Benefits of the hybrid method

This approach offers three critical benefits: It eliminates data gaps, reduces tedious data maintenance work; and most importantly, focuses on actionability of data.

  • No gaps: Using either a benchmark or actual activity data for each facility operated by your organizations ensures you have a complete and dependable base from which you can compare future inventory results.

  • Limits data maintenance: Adopting a hybrid approach that compartmentalizes facilities by activity data type limits data maintenance for subsequent inventories. If your facility contact has identified that they are unable to provide actual utility bills for your GHG inventories, you know for future years you only need to understand whether that facility’s benchmarking data (i.e. its area) has shifted. This is especially relevant for small facilities that have minimal impact or over which your organization has limited operational control to begin with. This reduces the tedious tasks of identifying who to speak to and clarifying needs to ascertain whether data will even be available.
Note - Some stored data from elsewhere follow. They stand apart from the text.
At the r²SCAN+U level, Mn3SrO4 (space group No. 9) shows a calculated smallest direct gap of 1.43 eV.
According to r2SCAN, InMoN2 (space group P63/mmc) has a ΔHf of -0.25 eV per atom.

Formula  Space group  Case  Method  Result
zinc-blende InAs  F-43m  Zr on In's site  r2SCAN+rVV10  nearest-neighbor Zr-As distance (charge state +1) 2.62 angstrom; magnitude of the Zr displacement from its lattice site for defect charge +1 0.11 angstrom
ZB AsGa  -  Zr on the Ga site  DFT (r2SCAN)  nearest-neighbor Zr-As distance (charge state +1) 2.59 angstrom; magnitude of the Zr displacement from its lattice site for defect charge +1 0.17 angstrom; nearest-neighbor Zr-As distance (charge state 0) 2.60 angstrom; magnitude of the Zr displacement from its lattice site for defect charge 0 0.14 angstrom
B3 AlAs  -  Zr on the Al site  hybrid DFT (HSE06)  nearest-neighbor Zr-As distance (charge state +1) 2.56 angstrom; magnitude of the Zr displacement from its lattice site for defect charge +1 0.12 angstrom
In3AlAs4  P-43m  Zr on Al's site, an ordered alloy  hybrid DFT (HSE06)  nearest-neighbor Zr-As distance (charge state +1) 2.61 angstrom; magnitude of the Zr displacement from its lattice site for defect charge +1 0.02 angstrom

  • More actionability: Most critically, this hybrid approach empowers reporters to direct their focus and effort towards where they can have the most impact: large, important facilities for which actual data is available. Firstly, this method makes it easy to identify outliers. Since every facility is accounted for, and all actual data has been compared to a benchmark, it's easy to identify which facilities are performing better or worse than expected. Reporters can seek to understand key behaviors or best practices from efficient facilities, and implement those learnings at other locations. Inefficient offices can be targets for sustainability projects and emissions-reduction initiatives. Finally, it’s possible to define relevant and data-backed targets, suitable as science-based targets, for the entire organization and monitor progress towards them over time with confidence.

Conclusion

Actual utility data and energy-use intensity benchmarks each present reporters with limitations and advantages in greenhouse gas reporting. In pursuit of actionability, many reporters aim to use actual data but encounter difficulties in obtaining it. Benchmarks yield complete — but inactionable — results. Instead of choosing one or the other, reporters can adopt the hybrid methodology described above to balance accuracy, effort and actionability — and produce a defensible emissions inventory. The results of this inventory can be used to monitor year-over-year change in a consistent manner, streamline data collection and communication with data providers; and most critically, empower reporters to use data to make decisions.